After The Washington Star folded, Oliphant received offers from other newspapers but chose to remain independent, relying on the earnings from his extensive syndication.He was the first political cartoonist in the twentieth century to work independently from a home newspaper, which provided him with unique independence from editorial control. By this time, he had become a nationally recognized figure. In 1976, a survey of 188 cartoonists found that fellow professionals regarded Oliphant as the "best all-around cartoonist" on the editorial pages. A decade later, a similar survey reached the same conclusion, noting Oliphant's original and influential aesthetic. By 1983, Oliphant was the most widely syndicated American political cartoonist, with his work appearing in more than 500 newspapers. His work influenced the field's overall appearance. For example, when he stopped using Duoshade, a chemical process for creating textured backgrounds, in the early 1980s, other cartoonists followed suit.
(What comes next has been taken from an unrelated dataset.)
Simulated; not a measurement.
{"series": "Wet etching by NH₂OH, by its O, with 3 further water molecules: Si(NH₂)₃ bound to SiH₃ through a bridge", "what_changes": "the bridge", "about": "These values are gathered from the members' own records, and the series may have further members that aren't given here. A pair of members is compared in the methods that have both. The methods disagree on it if two put it in opposite orders, each by more than any stated margin, and it's otherwise too close to tell if one is within that margin. Signs are counted likewise. A percentage is null where the mean size is within the margin. Agreement between methods doesn't show that they're right.", "quantities": [{"quantity": "the free-energy barrier at 25 °C, in kJ/mol, as the largest rise from the separate reactants, their complex or an intermediate", "methods_and_checks": ["Each cluster is a free molecule, whose name gives the bond that breaks after a dash, or as atoms 1 and 2 of its SMILES, and one step's rate isn't a film's etch rate. The functionals' values are def2-TZVPD single points by PySCF 2.15.1, in SMD water unless another continuum is named, on B3LYP-D4's structures, which a learned potential proposed, and with B3LYP-D4's vibrations. Any CCSD(T) is Psi4 1.11's DLPNO, with MP2's correction to the basis limit and ωB97M-V's solvation. The separate reactants are the cluster alone, and the etchant with its waters, each at 1 mol/L but for water, which is pure. These calculations missed their check against measurements. ωB97M-V's barriers are 14 kJ/mol (18%) off on average for molecules in water, and order 50 of 53 clearly different pairs rightly, but its differences are about as far off as the measured ones are large. Against films' etch rates it's 29 kJ/mol (31%) off for Si, Ge and their compounds, and 41 (51%) too low for metals' oxides. It orders only 25 of 35 clear pairs of films rightly, and wrongly makes nitride faster than silica in dilute HF, and Ge slower than Si in H₂O₂."], "members": [{"member": "Si(NH₂)₃–NHSiH₃", "note": "Associative.", "ωB97M-V": 71.0, "PBE0-D3(BJ)": 63.6, "r²SCAN-D4": 57.5, "LC-ωPBE-D3(BJ)": 66.6, "ωB97M-V in C-PCM": 88.1}, {"member": "Si(NH₂)₃–N(SiH₃)₂", "note": "Associative. Its record lists a doubt.", "ωB97M-V": 71.5, "PBE0-D3(BJ)": 66.4, "r²SCAN-D4": 60.5, "LC-ωPBE-D3(BJ)": 73.9, "ωB97M-V in C-PCM": 85.5}], "agreement": {"margin": 4.0, "all methods": {"on_each_member's_sign": {"agree": 2, "disagree": 0}, "on_each_pair's_order": {"agree": 0, "disagree": 0, "too_close_to_tell": 1}}, "PBE0-D3(BJ) against ωB97M-V": {"on_each_member's_sign": {"agree": 2, "disagree": 0}, "on_each_pair's_order": {"agree": 0, "disagree": 0, "too_close_to_tell": 1}, "mean_difference": -6.25, "mean_absolute_difference_as_percent_of_the_mean_size": 8.8, "mean_absolute_difference_in_changes_between_members_as_percent_of_their_mean_size": null}, "r²SCAN-D4 against ωB97M-V": {"on_each_member's_sign": {"agree": 2, "disagree": 0}, "on_each_pair's_order": {"agree": 0, "disagree": 0, "too_close_to_tell": 1}, "mean_difference": -12.2, "mean_absolute_difference_as_percent_of_the_mean_size": 17.2, "mean_absolute_difference_in_changes_between_members_as_percent_of_their_mean_size": null}, "LC-ωPBE-D3(BJ) against ωB97M-V": {"on_each_member's_sign": {"agree": 2, "disagree": 0}, "on_each_pair's_order": {"agree": 0, "disagree": 0, "too_close_to_tell": 1}, "mean_difference": -1.0, "mean_absolute_difference_as_percent_of_the_mean_size": 4.8, "mean_absolute_difference_in_changes_between_members_as_percent_of_their_mean_size": null}, "ωB97M-V in C-PCM against ωB97M-V": {"on_each_member's_sign": {"agree": 2, "disagree": 0}, "on_each_pair's_order": {"agree": 0, "disagree": 0, "too_close_to_tell": 1}, "mean_difference": 15.5, "mean_absolute_difference_as_percent_of_the_mean_size": 21.8, "mean_absolute_difference_in_changes_between_members_as_percent_of_their_mean_size": null}}}, {"quantity": "the path's highest free energy above the separate reactants at 25 °C, in kJ/mol", "methods_and_checks": ["Each cluster is a free molecule, whose name gives the bond that breaks after a dash, or as atoms 1 and 2 of its SMILES, and one step's rate isn't a film's etch rate. The functionals' values are def2-TZVPD single points by PySCF 2.15.1, in SMD water unless another continuum is named, on B3LYP-D4's structures, which a learned potential proposed, and with B3LYP-D4's vibrations. Any CCSD(T) is Psi4 1.11's DLPNO, with MP2's correction to the basis limit and ωB97M-V's solvation. The separate reactants are the cluster alone, and the etchant with its waters, each at 1 mol/L but for water, which is pure. These calculations missed their check against measurements. ωB97M-V's barriers are 14 kJ/mol (18%) off on average for molecules in water, and order 50 of 53 clearly different pairs rightly, but its differences are about as far off as the measured ones are large. Against films' etch rates it's 29 kJ/mol (31%) off for Si, Ge and their compounds, and 41 (51%) too low for metals' oxides. It orders only 25 of 35 clear pairs of films rightly, and wrongly makes nitride faster than silica in dilute HF, and Ge slower than Si in H₂O₂."], "members": [{"member": "Si(NH₂)₃–NHSiH₃", "ωB97M-V": 71.0, "PBE0-D3(BJ)": 63.6, "r²SCAN-D4": 57.5, "LC-ωPBE-D3(BJ)": 66.6, "ωB97M-V in C-PCM": 88.1}, {"member": "Si(NH₂)₃–N(SiH₃)₂", "ωB97M-V": 71.5, "PBE0-D3(BJ)": 66.4, "r²SCAN-D4": 59.2, "LC-ωPBE-D3(BJ)": 68.6, "ωB97M-V in C-PCM": 85.5}], "agreement": {"margin": 4.0, "all methods": {"on_each_member's_sign": {"agree": 2, "disagree": 0}, "on_each_pair's_order": {"agree": 0, "disagree": 0, "too_close_to_tell": 1}}, "PBE0-D3(BJ) against ωB97M-V": {"on_each_member's_sign": {"agree": 2, "disagree": 0}, "on_each_pair's_order": {"agree": 0, "disagree": 0, "too_close_to_tell": 1}, "mean_difference": -6.25, "mean_absolute_difference_as_percent_of_the_mean_size": 8.8, "mean_absolute_difference_in_changes_between_members_as_percent_of_their_mean_size": null}, "r²SCAN-D4 against ωB97M-V": {"on_each_member's_sign": {"agree": 2, "disagree": 0}, "on_each_pair's_order": {"agree": 0, "disagree": 0, "too_close_to_tell": 1}, "mean_difference": -12.9, "mean_absolute_difference_as_percent_of_the_mean_size": 18.1, "mean_absolute_difference_in_changes_between_members_as_percent_of_their_mean_size": null}, "LC-ωPBE-D3(BJ) against ωB97M-V": {"on_each_member's_sign": {"agree": 2, "disagree": 0}, "on_each_pair's_order": {"agree": 0, "disagree": 0, "too_close_to_tell": 1}, "mean_difference": -3.65, "mean_absolute_difference_as_percent_of_the_mean_size": 5.1, "mean_absolute_difference_in_changes_between_members_as_percent_of_their_mean_size": null}, "ωB97M-V in C-PCM against ωB97M-V": {"on_each_member's_sign": {"agree": 2, "disagree": 0}, "on_each_pair's_order": {"agree": 0, "disagree": 0, "too_close_to_tell": 1}, "mean_difference": 15.5, "mean_absolute_difference_as_percent_of_the_mean_size": 21.8, "mean_absolute_difference_in_changes_between_members_as_percent_of_their_mean_size": null}}}, {"quantity": "the free energy of the whole reaction with the neutral reagent, between separate molecules with no explicit water at 25 °C, in kJ/mol", "methods_and_checks": ["Each cluster is a free molecule, whose name gives the bond that breaks after a dash, or as atoms 1 and 2 of its SMILES, and one step's rate isn't a film's etch rate. The functionals' values are def2-TZVPD single points by PySCF 2.15.1, in SMD water unless another continuum is named, on B3LYP-D4's structures, which a learned potential proposed, and with B3LYP-D4's vibrations. Any CCSD(T) is Psi4 1.11's DLPNO, with MP2's correction to the basis limit and ωB97M-V's solvation. The separate reactants are the cluster alone, and the etchant with its waters, each at 1 mol/L but for water, which is pure.", "Against eight measured equilibria, ωB97M-V's net reactions are 28 kJ/mol (109%) too favourable for the four in which HF replaces a borate's OH, and 6 (47%) off on average for the rest."], "members": [{"member": "Si(NH₂)₃–NHSiH₃", "ωB97M-V": -27.7, "PBE0-D3(BJ)": -22.9, "r²SCAN-D4": -29.2, "LC-ωPBE-D3(BJ)": -22.6, "CCSD(T)": -26.0, "ωB97M-V in C-PCM": -28.1}, {"member": "Si(NH₂)₃–N(SiH₃)₂", "ωB97M-V": -27.6, "PBE0-D3(BJ)": -22.2, "r²SCAN-D4": -30.2, "LC-ωPBE-D3(BJ)": -20.0, "CCSD(T)": -27.6, "ωB97M-V in C-PCM": -28.0}], "agreement": {"margin": 4.0, "all methods": {"on_each_member's_sign": {"agree": 2, "disagree": 0}, "on_each_pair's_order": {"agree": 0, "disagree": 0, "too_close_to_tell": 1}}, "PBE0-D3(BJ) against ωB97M-V": {"on_each_member's_sign": {"agree": 2, "disagree": 0}, "on_each_pair's_order": {"agree": 0, "disagree": 0, "too_close_to_tell": 1}, "mean_difference": 5.1, "mean_absolute_difference_as_percent_of_the_mean_size": 18.4, "mean_absolute_difference_in_changes_between_members_as_percent_of_their_mean_size": null}, "r²SCAN-D4 against ωB97M-V": {"on_each_member's_sign": {"agree": 2, "disagree": 0}, "on_each_pair's_order": {"agree": 0, "disagree": 0, "too_close_to_tell": 1}, "mean_difference": -2.05, "mean_absolute_difference_as_percent_of_the_mean_size": 7.4, "mean_absolute_difference_in_changes_between_members_as_percent_of_their_mean_size": null}, "LC-ωPBE-D3(BJ) against ωB97M-V": {"on_each_member's_sign": {"agree": 2, "disagree": 0}, "on_each_pair's_order": {"agree": 0, "disagree": 0, "too_close_to_tell": 1}, "mean_difference": 6.35, "mean_absolute_difference_as_percent_of_the_mean_size": 23.0, "mean_absolute_difference_in_changes_between_members_as_percent_of_their_mean_size": null}, "CCSD(T) against ωB97M-V": {"on_each_member's_sign": {"agree": 2, "disagree": 0}, "on_each_pair's_order": {"agree": 0, "disagree": 0, "too_close_to_tell": 1}, "mean_difference": 0.85, "mean_absolute_difference_as_percent_of_the_mean_size": 3.1, "mean_absolute_difference_in_changes_between_members_as_percent_of_their_mean_size": null}, "ωB97M-V in C-PCM against ωB97M-V": {"on_each_member's_sign": {"agree": 2, "disagree": 0}, "on_each_pair's_order": {"agree": 0, "disagree": 0, "too_close_to_tell": 1}, "mean_difference": -0.4, "mean_absolute_difference_as_percent_of_the_mean_size": 1.4, "mean_absolute_difference_in_changes_between_members_as_percent_of_their_mean_size": null}}}]}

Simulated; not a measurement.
{"formula": "YSeF", "space_group": "P2_1/m", "property": "point defect", "of": {"defect": "Zr on Y's site", "site": ["Y", "2e", 0.5443, 0.25, 0.3726]}, "method": {"name": "HSE06 supercell at one k-point, with the atoms held where r²SCAN left them after a search in PBEsol, and corrected for its size", "program": "VASP 6.6.1, with our DFT code for the band gap and the permittivities, and pydefect 0.10.1 for the correction"}, "notes": ["VASP then ran HSE06 on four of the defect's structures and on the perfect cell, with the atoms held. Those are the states that were stable in r²SCAN or might become so, with any other spin that lay lowest in PBEsol but that neither of the two could hold, and the hybrid hasn't tested any other charge. The valence-band top is the perfect cell's highest level, moved by r²SCAN's step from its k-point to the true top, and the gap of 3.1 eV is HSE06's by our DFT code.", "Where Zr has a partly filled d or f shell, its levels are less sure, since its structures and spins come from semilocal functionals, and a hybrid too can misplace such a shell.", "Each charge's spin was chosen at a k-point that splits degenerate levels, and in PBEsol unless another came close there, so a higher one may be the true one. Only the nearest neighbours are listed, so longer bonds may be left out.", "The remaining notes are on the crystal's structure and ground state.", "The gap in r²SCAN is typically 20 to 30% too narrow, by our tests."], "caution": "Some of these results are doubtful; see the notes after them.", "values": {"host_band_gap_eV": 3.05, "stable_charges": [1, 0, -1], "transition_levels": [{"charges": "+1/0", "above_valence_band_eV": 2.11, "below_conduction_band_eV": 0.95}, {"charges": "0/-1", "above_valence_band_eV": 2.84, "below_conduction_band_eV": 0.21}]}, "structure": {"cell": {"a": 9.982, "b": 4.086, "c": 13.033, "beta": 104.73}, "sites": [["Y", "2e", 0.0389, 0.25, 0.3799], ["Y", "2e", 0.377, 0.25, 0.8864], ["Y", "2e", 0.5443, 0.25, 0.3726], ["Y", "2e", 0.8831, 0.25, 0.8609], ["Se", "2e", 0.1602, 0.25, 0.9885], ["Se", "2e", 0.3289, 0.25, 0.4819], ["Se", "2e", 0.5868, 0.25, 0.7708], ["Se", "2e", 0.7579, 0.25, 0.2642], ["F", "2e", 0.0859, 0.25, 0.2062], ["F", "2e", 0.5503, 0.25, 0.0444], ["F", "2e", 0.9128, 0.25, 0.6935], ["F", "2e", 1.0189, 0.25, 0.5501]], "relaxed_in": "r²SCAN", "starting_structure": "a calculated one from the Materials Project"}, "ground_state": {"method": "r²SCAN", "program": "our DFT code", "energy_above_hull_meV_per_atom": 12, "magnetic_order": "none"}, "notes_on_the_results": {"notes": ["Charges from +1 to −3 were calculated, in a supercell of 72 atoms whose images lie 10.0 Å apart. There, at one mean-value k-point, away from Γ, VASP relaxed 22 defect structures with PBEsol, and then, with r²SCAN, the best at each charge that the defect held. A relaxation stops, often at its first step in the second functional, once it is predicted to gain under 4 meV more in the first or 8 meV in the second, and that gain is counted. One that runs out of steps may have up to 50 meV left. The size correction (after Kumagai and Oba) uses a static permittivity of 12.8 to 13.7 by axis. Of three sites it is on the one that is lowest at a charge of +1, by 0.48 and 1.13 eV in PBEsol. Its other charges were started only there, and on another site its levels may differ. Of the four sites that Y has, only three were calculated.", "As the Fermi level rises through the gap, the defect's charge goes from +1 to 0, then −1. (+1/0) lies 2.11 eV above the valence-band top and 0.95 eV below the conduction-band bottom. (0/−1) lies 2.84 eV above the valence-band top and 0.21 eV below the conduction-band bottom.", "Counting from the valence-band top, the study from r²SCAN's energies, in the same gap, has (+1/0) at 2.10 eV; (0/−1) at 2.71 eV.", "At a charge of +1, it has 6 Se at 2.70 to 2.73 Å, where Y had 6 Se at 2.85 Å. At a charge of 0, with one unpaired electron and 84% of the atoms' spin on one Zr, it has 6 Se at 2.75 to 2.78 Å, where Y had 6 Se at 2.85 Å. At a charge of −1, with two unpaired electrons and 73% of the atoms' spin on one Zr, it has 6 Se at 2.78 to 2.85 Å, where Y had 6 Se at 2.85 Å.", "HSE06 often makes so wide a gap too narrow, by a few tenths of an eV or, in the widest, by over 2 eV, so levels may lie further from one edge or both than is given, and one just inside the true gap may be missed."], "on_the_method": {"known_error": "Twenty donors' levels were 0.13 eV from measured ones on average, but the eight deeper than 0.1 eV were 0.3 off and the worst 1.2."}}, "run_times": {"this_property": ["Our DFT code, r²SCAN single point (24 atoms, 18 k-points): 19 s on 4 vCPUs (AMD EPYC).", "Our DFT code, HSE06 single point with band energies (24 atoms, 18 k-points, bands at 2 k-points): 4.5 min on 16 vCPUs (AMD EPYC).", "Our DFT code, r²SCAN single point with band energies (24 atoms, 36 k-points, bands at 4 k-points): 11 s on 16 vCPUs (AMD EPYC).", "Our DFT code, r²SCAN DFPT Γ-point phonons, permittivity and Born charges with their ground state (24 atoms, 36 k-points, further k-points of its own for the field's response): 3.0 min on 16 vCPUs (AMD EPYC).", "pydefect, finite-size charge corrections, 28 runs: 2 to 3 s each on 4 vCPUs, summing to 61 s.", "Its runs, timed or not, include those on the perfect crystal, and the semilocal search for the defect's structures."]}}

In 1990, The New York Times described him as "the most influential editorial cartoonist now working.

By 1995, Oliphant had reduced the frequency of his daily cartoons to four days a week. At this time, he began submitting his cartoons in digital form as scans of his original drawings. By 2014, he was submitting three cartoons a week.

In 2004, Oliphant moved from Washington, D.C. to Santa Fe, New Mexico.

In 2012, Oliphant was the Roy Lichtenstein Artist in Residence at the American Academy in Rome for three months.

In January 2015, Oliphant retired from publishing syndicated cartoons. However, in February 2017, he came out of retirement with two cartoons for The Nib featuring Donald Trump and Steve Bannon. One cartoon depicted Trump as a childlike member of the Hitler Youth, asking a ghoulish Bannon what he thought of his outfit.

Oliphant was the nephew of Sir Mark Oliphant, the Australian physicist who worked on the Manhattan Project during World War II and later became the Governor of South Australia.